Silicone is the most often used adhesive caulking primarily because users are not aware of other types of caulking that could be more suitable. When choosing a type of caulking for your greenhouse, look for one that stays flexible, does not yellow, and can be painted (if you paint your greenhouse).
Silicone caulking has high UV resistance and because they are water-cured, most silicones emit no volatile organic compounds (VOCs) when they are applied. Silicone applied on very humid days will cure faster, and in most environments it will dry to a tack-free stage in 3 hours, but you should allow at least 24 hours for the caulking to cure completely. The benefits of silicone sealants are that they are clear and noncorrosive and they provide a good seal without a great deal of effort, though their adhesive strength is low compared to other types of caulking, such as polyurethanes and polysulphides. Silicone caulking cannot be painted, however; it must be applied to painted surfaces or purchased in a color similar to that of anodized aluminum. Note that the strength of the seal of silicone applied over a painted surface often relies on the strength of the paint surface itself, which may be low. When it comes time to remove a silicone sealant, often the paint surface peels away with it.
Silicone stays flexible for a long time, but brands that are less expensive can allow mold growth, which may cause rot in wooden surfaces. Some more expensive marine silicones are usually made with fungicides and UV inhibitors. While there is no real silicone remover, a lacquer remover will get it off hard surfaces or a razor blade can be used to remove it from glass after it has cured.

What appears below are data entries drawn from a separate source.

O 0.654 9.427 5.102
Zn 0.658 2.516 5.208
O 0.037 4.4 5.193
Zn 4.425 10.164 5.246
O 8.487 12.378 5.344
O 11.692 1.079 5.383
Zn 6.815 2.998 5.689
Zn 9.819 1.42 5.875
O 1.726 12.027 5.895
O 5.79 1.409 5.988
In 3.735 0.964 6.098
O 2.293 2.552 6.272
O 2.35 5.987 6.256
Zn 4.319 6.888 6.34
O 11.508 7.099 6.298
O 3.361 8.909 6.27
Zn 8.532 5.345 6.395
Zn 11.552 9.002 6.391
In 6.655 12.042 6.517
Zn 12.262 12.089 6.545
O 4.764 4.915 6.597
O 10.802 10.781 6.619
Zn 7.747 8.724 6.708
O 4.508 11.509 6.773
In 1.839 10.197 6.944
Zn 2.973 4.262 7.004
Zn 11.821 4.256 6.978
O 5.926 7.89 7.189
O 7.384 3.98 7.298
In 0.976 7.006 7.345
O 9.984 4.428 7.438
O 8.649 7.049 7.455
O 7.853 10.534 7.526
O 9.721 1.118 7.783
Zn 1.478 1.47 7.833
O 0.417 8.942 7.926
Zn 9.517 11.583 7.917
O 0.072 2.791 8.111
Zn 8.853 2.975 8.185
Zn 4.325 8.672 8.18
O 3.304 1.071 8.32
Zn 5.724 4.387 8.262
O 0.263 0.016 8.441
O 12.352 5.647 8.447
O 2.774 7.55 8.574
In 10.266 6.168 8.707
Zn 11.35 1.402 8.818
O 6.397 12.395 8.814
In 7.044 7.072 8.861
In 4.277 11.724 8.931
O 2.677 4.32 8.992
O 2.415 10.543 8.956
Zn 0.746 4.151 9.334
O 5.251 9.801 9.395
Zn 3.523 2.571 9.508
O 5.408 5.968 9.491
O 5.373 3.082 9.645
Zn 1.348 8.813 9.729
In 7.269 10.547 9.663
Zn 6.513 1.517 9.845
H 10.598 4.161 9.923
O 8.026 8.603 9.898
O 9.362 11.405 9.945
O 8.332 2.347 9.956
O 8.468 5.761 9.985
Zn 1.147 11.646 10.029
In 3.259 6.167 10.052
O 10.849 7.301 10.434
O 11.086 1.46 10.697
Zn 9.238 0.779 10.835
O 0.182 10.04 10.849
O 1.545 7.252 10.974
O 4.088 11.752 10.978
In 10.633 10.196 11.114
O 0.419 4.367 11.203
Zn 11.173 3.385 11.27
In 8.531 4.018 11.255
Zn 12.349 6.368 11.34
O 4.267 7.75 11.315
O 3.154 2.218 11.415
In 8.958 7.369 11.38
Zn 5.615 6.306 11.497
In 4.64 9.831 11.521
O 6.177 1.476 11.769
O 6.707 10.664 11.79
In 5.058 3.191 11.931
O 3.699 4.971 11.875
O 1.323 12.436 11.876
Zn 2.019 3.668 11.958
O 6.639 4.631 12.057
Zn 3.287 0.43 12.242
Zn 12.122 0.842 12.224
O 7.035 7.349 12.339
Zn 2.67 7.879 12.456

A periodic cell (HIn24O83Zn48, charge -1), relaxed in HSE06:
156
Lattice="12.4766 0 0 0 12.4766 0 0 0 12.4766" pbc="T T T"
O 9.549 9.143 0.095
O 8.706 0.593 0.238
O 2.679 9.823 0.272
O 11.227 11.542 0.28
In 0.774 10.648 0.571
In 6.584 12.461 0.621
O 11.448 2.434 0.708
O 12.003 6.331 0.789
In 7.309 9.189 0.785
O 9.248 6.514 0.92
Zn 10.467 5.064 0.971
Zn 9.409 2.273 1.157
O 5.188 9.251 1.25
In 7.392 5.658 1.282
Zn 10.757 7.929 1.334
O 1.844 3.796 1.41
O 4.505 12.199 1.351
O 4.56 3.049 1.583
O 0.044 8.967 1.602
In 9.642 11.66 1.607
In 3.583 4.999 1.658
O 2.89 7.007 1.688
Zn 3.735 10.463 1.818
O 8.171 3.718 1.932
O 5.489 5.838 1.938
Zn 0.919 7.168 1.894
O 7.761 10.901 1.963
In 0.009 3.483 2.175
Zn 6.277 2.999 2.516
O 0.856 11.679 2.519
O 6.723 1.065 2.589
In 4.986 7.712 2.603
O 9.949 1.036 2.679
O 7.19 8.15 2.749
Zn 2.978 2.441 2.947
O 10.912 4.596 2.854
Zn 5.168 0.108 3.274
O 0.848 2.001 3.327
O 10.635 7.904 3.315
In 11.856 0.391 3.359
Zn 11.971 9.502 3.437
O 10.669 11.01 3.419
O 3.183 9.974 3.629
Zn 8.941 4.119 3.703
O 3.212 4.285 3.716
Zn 7.19 9.983 3.651
Zn 8.227 1.055 3.772
O 0.943 6.878 3.813
Zn 8.762 7.629 3.852
O 3.485 0.787 3.978
Zn 2.139 11.688 3.96
O 6.432 4.019 4.138
In 11.359 6.189 4.377
O 4.385 6.983 4.387
Zn 4.891 5.011 4.543
Zn 1.824 5.304 4.54
Zn 2.136 8.402 4.45
O 5.894 11.099 4.481
O 9.132 5.839 4.619
O 8.717 2.626 4.914
O 8.426 9.221 4.99
Zn 9.577 10.799 5.042
O 0.577 9.535 5.093
Zn 0.669 2.522 5.201
O 0.063 4.413 5.175
Zn 4.404 10.155 5.239
O 11.696 1.069 5.374
O 8.467 12.376 5.355
Zn 6.819 2.979 5.702
Zn 9.821 1.401 5.877
O 1.732 12.028 5.926
O 5.788 1.387 6.012
In 3.743 0.954 6.111
O 3.297 8.891 6.214
O 2.308 2.537 6.266
O 2.364 5.984 6.264
Zn 4.313 6.883 6.338
O 11.56 7.109 6.253
Zn 8.549 5.353 6.403
Zn 11.563 9.009 6.401
In 6.639 12.023 6.521
Zn 12.247 12.07 6.538
O 4.769 4.896 6.612
O 10.776 10.778 6.64
Zn 7.749 8.72 6.721
O 4.498 11.491 6.782
Zn 2.979 4.255 7.007
Zn 11.834 4.275 6.962
In 1.859 10.213 6.97
O 5.918 7.899 7.216
O 7.391 3.978 7.298
In 0.989 7.005 7.336
O 9.994 4.421 7.428
O 8.656 7.039 7.477
O 7.835 10.54 7.534
O 9.73 1.122 7.788
Zn 1.479 1.45 7.81
O 0.447 8.938 7.911
Zn 9.5 11.589 7.934
O 0.087 2.795 8.091
Zn 8.853 2.971 8.182
Zn 4.338 8.656 8.212
O 3.304 1.064 8.327
Zn 5.73 4.381 8.271
O 0.259 0.014 8.437
O 12.355 5.656 8.422
O 2.79 7.539 8.564
In 10.258 6.098 8.749
Zn 11.366 1.418 8.814
O 6.385 12.385 8.828
In 7.049 7.067 8.864
In 4.275 11.727 8.941
O 2.679 4.323 9
O 2.416 10.541 8.969
Zn 0.744 4.164 9.317
O 5.242 9.817 9.407
Zn 3.518 2.569 9.519
O 5.417 5.974 9.495
O 5.364 3.076 9.655
Zn 1.331 8.811 9.735
In 7.253 10.54 9.667
Zn 6.502 1.514 9.859
H 10.593 4.16 9.88
O 8.008 8.603 9.892
O 8.321 2.347 9.958
O 8.453 5.755 9.992
In 3.27 6.168 10.043
O 9.341 11.403 9.962
Zn 1.128 11.637 10.03
O 10.84 7.242 10.435
O 11.084 1.459 10.696
Zn 9.234 0.79 10.838
O 0.146 10.045 10.849
O 1.56 7.249 10.965
O 4.077 11.741 10.98
In 10.616 10.24 11.141
In 8.53 4.015 11.242
O 0.41 4.355 11.19
Zn 11.169 3.377 11.27
Zn 12.364 6.36 11.342
O 4.276 7.765 11.296
O 3.147 2.227 11.429
In 8.959 7.376 11.361
Zn 5.612 6.302 11.505
In 4.635 9.835 11.523
O 6.148 1.463 11.782
O 6.691 10.653 11.797
In 5.052 3.19 11.93
O 3.709 4.979 11.868
O 1.31 12.424 11.884
Zn 2.022 3.693 11.967
O 6.648 4.606 12.039
Zn 3.283 0.428 12.235
Zn 12.11 0.839 12.232
O 7.046 7.349 12.322
Zn 2.698 7.871 12.452

A periodic cell (HIn24O83Zn48, charge +1), relaxed in r2SCAN:
156
Lattice="12.4766 0 0 0 12.4766 0 0 0 12.4766" pbc="T T T"
H 9.645 4.96 0.018
O 9.568 9.042 0.125
O 8.694 0.555 0.197
O 2.728 9.808 0.243
O 11.234 11.43 0.19
O 9.349 5.809 0.439
In 0.838 10.679 0.487
In 6.567 12.437 0.591
O 11.37 2.328 0.743
O 12.024 6.786 0.693
In 7.321 9.162 0.805
Zn 9.332 2.196 1.174
O 5.216 9.251 1.237
O 1.561 4.337 1.256
In 7.339 5.442 1.254
Zn 10.955 8.466 1.372
O 4.483 12.189 1.357
O 4.431 3.013 1.603
In 9.68 11.618 1.555
In 3.505 5.012 1.654
O 2.93 7.081 1.732
Zn 10.731 5.927 1.785
O 0.234 9.126 1.786
Zn 3.745 10.435 1.833
O 8.156 3.61 1.945
O 5.454 5.784 1.926
Zn 0.985 7.233 1.949
O 7.801 10.868 1.979
In 12.446 3.473 2.097
Zn 6.171 2.92 2.544
O 6.708 1.037 2.566
In 4.979 7.691 2.592
O 0.895 11.688 2.6
O 9.911 0.988 2.684
O 7.146 8.107 2.796
O 10.932 4.512 3.025
O 10.423 7.473 3.008
Zn 3.049 2.393 3.054
Zn 5.193 0.029 3.269
In 11.866 0.477 3.318
O 0.934 2.069 3.275
O 10.776 10.979 3.383
Zn 0.028 9.982 3.5
O 3.194 9.965 3.646
Zn 8.982 4.048 3.703
O 3.131 4.262 3.709
Zn 7.242 9.962 3.663
Zn 8.19 0.991 3.766
O 0.845 6.827 3.848
Zn 8.663 7.494 3.881
O 3.558 0.777 4.024
Zn 2.258 11.737 3.985
O 6.348 4.011 4.105
O 4.182 7.002 4.364
Zn 4.799 4.983 4.544
Zn 2.312 8.219 4.504
O 5.934 11.07 4.486
Zn 1.761 5.271 4.562
In 11.335 6.171 4.579
O 9.12 5.749 4.698
O 8.679 2.584 4.912
O 8.528 9.166 4.935
Zn 9.649 10.764 4.967
Zn 0.678 2.569 5.178
O 0.703 9.404 5.188
Zn 4.438 10.143 5.243
O 11.728 1.123 5.338
O 0.037 4.434 5.335
O 8.499 12.315 5.318
Zn 6.79 2.97 5.656
Zn 9.833 1.35 5.813
O 1.739 12.047 5.913
O 5.807 1.38 6.023
In 3.756 0.966 6.165
O 2.285 2.552 6.284
O 2.338 6.008 6.266
Zn 4.325 6.873 6.342
O 3.377 8.89 6.268
Zn 11.604 9.048 6.443
Zn 8.507 5.266 6.454
O 11.417 7.138 6.459
In 6.662 12.008 6.518
Zn 12.282 12.121 6.519
O 4.734 4.889 6.604
Zn 7.719 8.735 6.63
O 10.832 10.806 6.584
O 4.5 11.485 6.778
Zn 2.932 4.269 7.026
In 1.883 10.214 6.957
Zn 11.781 4.194 7.083
O 5.919 7.888 7.15
O 7.354 3.921 7.29
In 1.021 6.997 7.442
O 8.602 7.073 7.358
O 7.856 10.497 7.507
O 9.972 4.427 7.589
O 9.762 1.062 7.721
Zn 1.461 1.474 7.832
Zn 9.526 11.536 7.89
O 0.464 8.941 7.958
Zn 8.824 2.843 8.058
O 0.061 2.781 8.203
Zn 4.354 8.689 8.157
O 3.283 1.06 8.347
Zn 5.686 4.323 8.253
O 0.259 0.005 8.434
O 12.321 5.688 8.547
In 10.313 6.435 8.485
O 2.831 7.546 8.588
Zn 11.337 1.357 8.825
In 7.033 7.042 8.791
O 6.391 12.341 8.806
In 4.281 11.715 8.942
O 2.619 4.337 9.017
O 2.44 10.544 8.97
Zn 0.706 4.159 9.405
O 5.241 9.793 9.411
Zn 3.429 2.567 9.538
O 5.453 5.919 9.499
O 5.296 3.043 9.646
In 7.268 10.512 9.648
Zn 1.448 8.822 9.749
O 8.248 2.16 9.8
Zn 6.395 1.45 9.852
O 8.578 5.778 9.855
O 7.937 8.549 9.917
O 9.4 11.297 9.916
Zn 1.154 11.651 10.004
In 3.318 6.16 10.057
O 10.843 7.598 10.311
O 11.002 1.5 10.684
Zn 9.2 0.677 10.785
In 8.407 3.92 10.917
O 0.264 10.021 10.86
O 1.588 7.221 10.962
In 10.688 9.984 10.976
O 4.115 11.789 10.997
O 0.105 4.399 11.205
Zn 12.31 6.473 11.271
In 8.978 7.33 11.295
O 4.34 7.73 11.338
O 3.001 2.284 11.452
Zn 10.96 3.326 11.485
Zn 5.691 6.333 11.5
In 4.647 9.843 11.527
O 6.109 1.488 11.791
O 6.727 10.629 11.793
In 4.962 3.19 11.917
Zn 1.875 3.803 11.917
O 6.645 4.549 11.931
O 3.667 4.967 11.871
O 1.307 12.465 11.858
Zn 12.04 0.77 12.149
Zn 3.278 0.469 12.236
O 7.19 7.23 12.464
Zn 2.71 7.844 12.45

A periodic cell (HIn24O83Zn48, charge +1), relaxed in HSE06:
156
Lattice="12.4766 0 0 0 12.4766 0 0 0 12.4766" pbc="T T T"
H 9.639 4.992 0.021
O 9.592 9.039 0.082
O 8.681 0.563 0.216
O 2.719 9.807 0.246
O 11.222 11.464 0.244
O 9.347 5.832 0.438
In 0.842 10.687 0.498
In 6.562 12.437 0.594
O 11.367 2.352 0.746
O 12.045 6.762 0.71
In 7.306 9.153 0.792
Zn 9.332 2.212 1.18
In 7.343 5.447 1.219
O 5.211 9.221 1.238
O 1.596 4.256 1.274
Zn 10.969 8.442 1.342
O 4.5 12.168 1.361
O 4.442 3.02 1.591
In 3.513 5.005 1.642
In 9.661 11.652 1.594
O 2.931 7.06 1.719
Zn 10.721 5.93 1.788
O 0.229 9.14 1.774
Zn 3.752 10.415 1.831
O 8.16 3.639 1.945
O 5.465 5.778 1.896
Zn 0.991 7.247 1.964
O 7.809 10.845 1.96
In 12.447 3.47 2.102
Zn 6.178 2.925 2.537
O 6.713 1.035 2.566
In 4.996 7.662 2.583
O 0.877 11.696 2.619
O 9.919 1.005 2.697
O 7.154 8.098 2.776
Zn 3.043 2.404 3.049
O 10.952 4.518 3.02
O 10.438 7.478 3.004
Zn 5.192 0.031 3.272
In 11.857 0.476 3.34
O 0.908 2.062 3.277
O 10.757 10.998 3.397
Zn 0.005 9.989 3.493
Zn 7.231 9.95 3.649
Zn 8.99 4.051 3.71
O 3.133 4.272 3.696
O 3.188 9.987 3.652
Zn 8.184 1.006 3.781
O 0.848 6.844 3.856
Zn 8.681 7.509 3.877
O 3.556 0.787 4.031
Zn 2.246 11.75 4.003
O 6.336 3.997 4.109
O 4.21 7.011 4.357
Zn 2.313 8.241 4.514
O 5.938 11.066 4.487
Zn 4.793 4.974 4.551
Zn 1.76 5.28 4.554
In 11.345 6.173 4.574
O 9.136 5.755 4.692
O 8.685 2.588 4.919
O 8.511 9.169 4.935
Zn 9.635 10.766 4.988
Zn 0.682 2.561 5.179
O 0.696 9.426 5.186
Zn 4.43 10.153 5.242
O 11.726 1.109 5.348
O 0.038 4.427 5.316
O 8.489 12.32 5.33
Zn 6.787 2.97 5.662
Zn 9.831 1.344 5.822
O 1.732 12.035 5.941
O 5.811 1.371 6.034
In 3.769 0.969 6.169
O 2.3 2.542 6.276
O 2.339 6.007 6.255
Zn 4.331 6.871 6.338
O 3.373 8.893 6.27
O 11.429 7.129 6.442
Zn 11.618 9.04 6.446
Zn 8.521 5.279 6.454
In 6.651 12.003 6.519
Zn 12.267 12.102 6.53
O 4.733 4.889 6.603
Zn 7.73 8.738 6.645
O 10.815 10.79 6.603
O 4.499 11.491 6.778
Zn 2.932 4.271 7.027
In 1.888 10.203 6.962
Zn 11.791 4.195 7.072
O 5.924 7.888 7.164
O 7.355 3.934 7.282
In 1.032 6.987 7.433
O 8.616 7.074 7.37
O 7.842 10.512 7.513
O 9.979 4.425 7.591
O 9.762 1.074 7.732
Zn 1.466 1.446 7.812
O 0.482 8.921 7.947
Zn 9.51 11.549 7.899
Zn 8.813 2.854 8.061
O 0.076 2.769 8.182
Zn 4.354 8.676 8.172
O 3.287 1.054 8.345
Zn 5.693 4.338 8.258
O 0.255 -0.001 8.442
O 12.341 5.659 8.489
In 10.322 6.398 8.486
O 2.839 7.517 8.574
Zn 11.35 1.365 8.828
In 7.042 7.047 8.789
O 6.373 12.334 8.817
In 4.271 11.707 8.939
O 2.635 4.334 9.019
O 2.428 10.531 8.969
Zn 0.719 4.156 9.38
O 5.232 9.799 9.415
Zn 3.443 2.564 9.535
O 5.454 5.94 9.493
O 5.3 3.051 9.647
In 7.247 10.512 9.648
O 8.233 2.188 9.809
O 8.534 5.776 9.848
Zn 1.405 8.817 9.753
Zn 6.391 1.455 9.853
O 7.937 8.561 9.901
O 9.364 11.331 9.934
Zn 1.15 11.64 10.008
In 3.32 6.161 10.054
O 10.852 7.442 10.292
O 11.005 1.492 10.688
Zn 9.184 0.724 10.8
In 8.411 3.942 10.915
O 0.207 10.033 10.873
O 1.591 7.225 10.953
O 4.082 11.76 10.984
In 10.654 10.133 11.054
O 0.136 4.376 11.188
Zn 12.32 6.443 11.281
In 8.994 7.342 11.258
O 4.343 7.739 11.326
O 3.021 2.275 11.448
Zn 10.975 3.331 11.474
Zn 5.7 6.339 11.484
In 4.639 9.841 11.523
O 6.074 1.465 11.791
O 6.709 10.623 11.798
In 4.966 3.189 11.911
Zn 1.893 3.791 11.917
O 6.644 4.539 11.924
O 3.67 4.966 11.861
O 1.296 12.456 11.873
Zn 3.29 0.463 12.225
Zn 12.043 0.791 12.168
O 7.209 7.239 12.437
Zn 2.724 7.84 12.443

Polyurethane sealants have strong adhesive qualities and great strength. Typically, they are used where a permanent seal is required. Polyurethanes cure to tacky in about 24 to 48 hours and set up fully in 4 to 7 days. One drawback is that they may yellow when exposed to sunlight.
Sulfur-based with high adhesive properties, this is one of the most commonly used sealants available. Polysulphides come in a variety of colors and are priced in the middle of the spectrum of caulking. They stay flexible over their lifetime, are not affected by most liquids, and can be painted and sanded. Because they are sulfur-based, however, polysulphides can degrade some plastics and acrylics. (If you have any doubts about its effects on your greenhouse plastics, make a test in an inconspicuous place or on a spare piece of polycarbonate or acrylic glazing. Allow it cure for several days before you apply it to your structure.) Polysuphides reach the tack-free stage in times that vary from 30 minutes to 3 days, depending on the brand.
This low-adhesion, rubber-based material is used mostly as a sealant rather than as caulking. It comes in a variety of colors and prices.
Typically, compounds try to combine the best qualities of different caulking and sealants and eliminate the problematic qualities of each. One such compound is Bostik Marine 940 Fast Set, a nonyellowing polymer sealant blended from sylilated polyethylene, silicone, and urethane. Compounds made from silicone and polyurethane are designed to be low in odor and to have moderately strong adhesion.
For any greenhouse that might move with heat or wind pressure, you should use a two-part polysulphide sealant that cures to a rubbery stage. Many manufacturers make such a product. The sealant remains flexible; resists cleaners, oils, and petroleum products; and is designed to adhere well to wood surfaces and to bend or flex with the wood. These sealants were developed for marine use, where flexibility in the face of heat, wind, and water is important.
If you intend to heat the greenhouse, it pays to apply weather stripping around window and door openings. This will stop stray drafts and help cut your heating bill. The most common type is a spongy material with adhesive on one side. Pressed into place in a door or window frame, it allows the door or window to be closed tightly against it. Weather stripping costs very little in relation to the amount of energy that it saves.